Heathrow airport should handle 136 extra departures and arrivals every day on the two existing runways, and add more night flights: that is the demand from industry leaders in the capital.

The business lobbyist London First has alarmed anti-expansion campaigners by calling for a 10.5 per cent increase in the number of aircraft movements.

Baroness Jo Valentine, chief executive of London First, said: “ In the absence of a long-term plan for new runway capacity, we have no choice but to make the assets we have work more intensively”.

Europe’s busiest airport has a legal limit of 480,000 take-offs and landings a year, and operates at 98 per cent of this cap. However, the airport has plenty of unexploited capacity. At present almost all arrivals and departures are segregated, with one runway used for arrivals and the other for departures; at 3pm each day, the flows are switched in order to alleviate noise for local residents.

London First wants to see “mixed mode” at Heathrow, with both runways used for landings and take-offs - a much more efficient use of the two precious strips of concrete. Gatwick, the world’s busiest single-runway airport, can handle up to 54 movements per hour, 10 more than the capacity on each of Heathrow’s runways using segregated operations.

An increase in slots at Heathrow could see links re-established to regional airports in the UK, such as Inverness, Liverpool and Cardiff.

London First also calls for restrictions on night flights to be eased. saying :“There is clearly demand from airlines to provide early morning arrivals from key business destinations in Asia and elsewhere”. At present the first departure from Heathrow is scheduled for 6am, with the last at 10.50pm; arrivals are given slightly more leeway. But the report calls for private jets banned from Heathrow, saying such flight “fill the buffers in the schedule that are there to help the airport recover from delay”.

Campaigners against expansion of Heathrow are dismayed at the prospect of “mixed mode” operations. John Stewart, chair of HACAN, which campaigns against noise on behalf of residents under the flight path, said: “The big concern of local people is that they will lose their half day’s break from the noise. It is this which makes life bearable for so many people.”

London First says the number of people affected by Heathrow’s noise is just 250,000, one-eighth the figure 30 years ago.

Neither the airport’s owner nor its biggest customer, British Airways, would comment on the report. But Heathrow Airport Ltd’s director of regulation, Emma Gilthorpe, sits on the London First Board.

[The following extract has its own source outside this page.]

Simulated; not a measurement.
{"formula": "Li3UNp2S6", "space_group": "C2/m", "property": "magnetic ordering temperature, exchange couplings and magnons", "method": {"name": "r²SCAN linear response, with a classical Monte Carlo", "program": "The DFT code and UppASD 6.0.2", "known_error": "Our tests had too few crystals with such spins to give its error."}, "notes": ["These values belong to the calculated collinear order, which may well not be the real one, and another order would have others.", "Because of the f moments of Np and U, none of the figures below is given as a value.", "The spins are turned slightly, with all the electrons free to relax, and the energy is mapped on E = −Σ J e·e over pairs of unit vectors, so a positive J favours parallel spins.", "The response is on a k-mesh of 336 points, with 132 empty bands and a smearing of 0.1 eV.", "The Curie–Weiss temperature is much rougher than an ordering temperature, and can have the wrong sign where couplings compete.", "The remaining notes are on the crystal's structure and ground state.", "A partly filled 5f shell has several states in r²SCAN, and a calculation can end in one that is up to 0.1 eV per atom above the lowest, with another gap and another ranking of the magnetic orders.", "The ground state's moments on uranium and neptunium are the spins alone, without the orbital moments that spin–orbit coupling brings. The real moments on uranium and neptunium, and their order, may be quite different, or they may vanish.", "r²SCAN puts the filled 5f levels of uranium and neptunium too high and the empty ones too low, so the real gap may be much wider than r²SCAN's.", "r²SCAN can choose the wrong magnetic order, or give one to a crystal that really has none."], "caution": "Some of these results are doubtful; see the notes after them.", "values": {"curie_temperature_K": null}, "structure": {"cell": {"a": 6.974, "b": 12.081, "c": 6.601, "beta": 110.6}, "sites": [["Li", "2a", 0, 0, 0], ["Li", "4g", 0, 0.333, 0], ["U", "2d", 0, 0.5, 0.5], ["Np", "4h", 0, 0.1667, 0.5], ["S", "4i", 0.2519, 0, 0.754], ["S", "8j", 0.2489, 0.1663, 0.2454]], "relaxed_in": "r²SCAN", "starting_structure": "a calculated one from the Alexandria database"}, "ground_state": {"method": "r²SCAN", "program": "dft", "energy_above_hull_meV_per_atom": 42, "magnetic_order": "ferrimagnetic", "kind_of_order_is_decided_in_this_method": false}, "notes_on_the_results": {"notes": ["In this calculation it has a gap of only 0.07 eV. That is judged on a k-mesh, between whose points so narrow a gap may close. Its spins are U 2.94 and Np 3.98 μB, with what they induce around them. Spin–orbit coupling is left out, and the functional describes the f moments of Np and U badly, so what follows may be far from the truth.", "The chief couplings in meV, each with the first atom's number of such neighbours and how their spins lie: U–Np +3.84 (6 at 4.03 Å, half opposed), +0.09 (8 at 8.72 Å, half opposed); Np–Np +2.50 (3 at 4.03 Å, opposed), −0.41 (6 at 6.97 Å, parallel); U–U −1.56 (6 at 6.97 Å, parallel).", "All of one atom's couplings add up to: U −7.70, Np −8.74 meV. In such a sum each counts as positive where it favours this order. The model fades them out between 7 and 14 Å, and each sum is of the faded ones, though the chief couplings are given whole. Pairs that the crystal's symmetry relates have different couplings in this order, which no Heisenberg model on a rigid lattice would give. The couplings are therefore averaged, and then add up to: U −9.08, Np −9.43 meV. In the model, parallel spins lie 13 meV per spin below this order, with the structure held.", "Cooled in UppASD, the model ends in another collinear order, 13 meV per spin below this order. In that state the U–Np pairs at 4.03 Å that are opposed in this order have a mean cosine of +1.00, and the Np–Np pairs at 4.03 Å that are opposed in this order have a mean cosine of +1.00. That is for the averaged couplings. With those that were calculated, a small turn lowers this order's energy markedly, so a canted state or another order may lie lower.", "In a classical Monte Carlo (UppASD) the cooled state orders at 32 K, against 63 K in mean field. That state isn't the collinear order that was calculated. Couplings from small turns may not hold so far from the calculated order, so they suggest only that turning some spins would lower it. The Curie–Weiss temperature is +62 K for these classical spins. In a ferrimagnet the Curie–Weiss temperature describes only the susceptibility far above the transition, and says little about the transition itself.", "In our tests this response put near neighbours' couplings up to about 4 meV too far in favour of the order that it started from. With couplings as weak as these, that can decide whether the order is stable, and raise its temperature and its magnons' energies and speeds.", "With the same couplings, quantum spins that all had one S would have mean-field and Curie–Weiss temperatures (S + 1)/S times as large as these classical ones. But the model's moments differ in size, and if the real spins do too, no such factor holds.", "The remaining notes are on the crystal's structure and ground state.", "The magnetic order is undecided, since most of the net moment is that of U spins, alone or in chains or layers, on which the other spins' couplings largely cancel, and no order was obtained that differs only in that these alternate."]}, "run_times": {"this_property": ["r²SCAN single point (12 atoms, 4×4×4 k-mesh, spin-polarised, light settings): 1.9 min on 4 vCPUs (Intel Xeon).", "r²SCAN single point with exchange couplings (12 atoms, 336 k-points, spin-polarised): 60 min on 16 vCPUs (Intel Xeon).", "UppASD, classical Heisenberg Monte Carlo temperature scan with the model's ground state (3 spins and 207 couplings per cell, supercells of some thousands of spins): 38 s on 16 vCPUs (AMD EPYC).", "Together these used 16 vCPU-hours."]}}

The Airports Commission, chaired by Sir Howard Davies, is set to make long-term recommendations on aviation policy in 2015. Because of the time required to build any extra capacity, Davies is also obliged to report on “immediate actions to improve the use of existing runway capacity in the next five years” by the end of 2013. Heathrow is to submit its own proposals on short-term solutions next week.

London First also slammed the speed and quality of rail links from central London to both Gatwick and Stansted. The organisation wants the journey time to the Essex airport to be cut by 17 minutes to half-an-hour, and calls for the ticket gates recently installed at Gatwick’s station to be removed.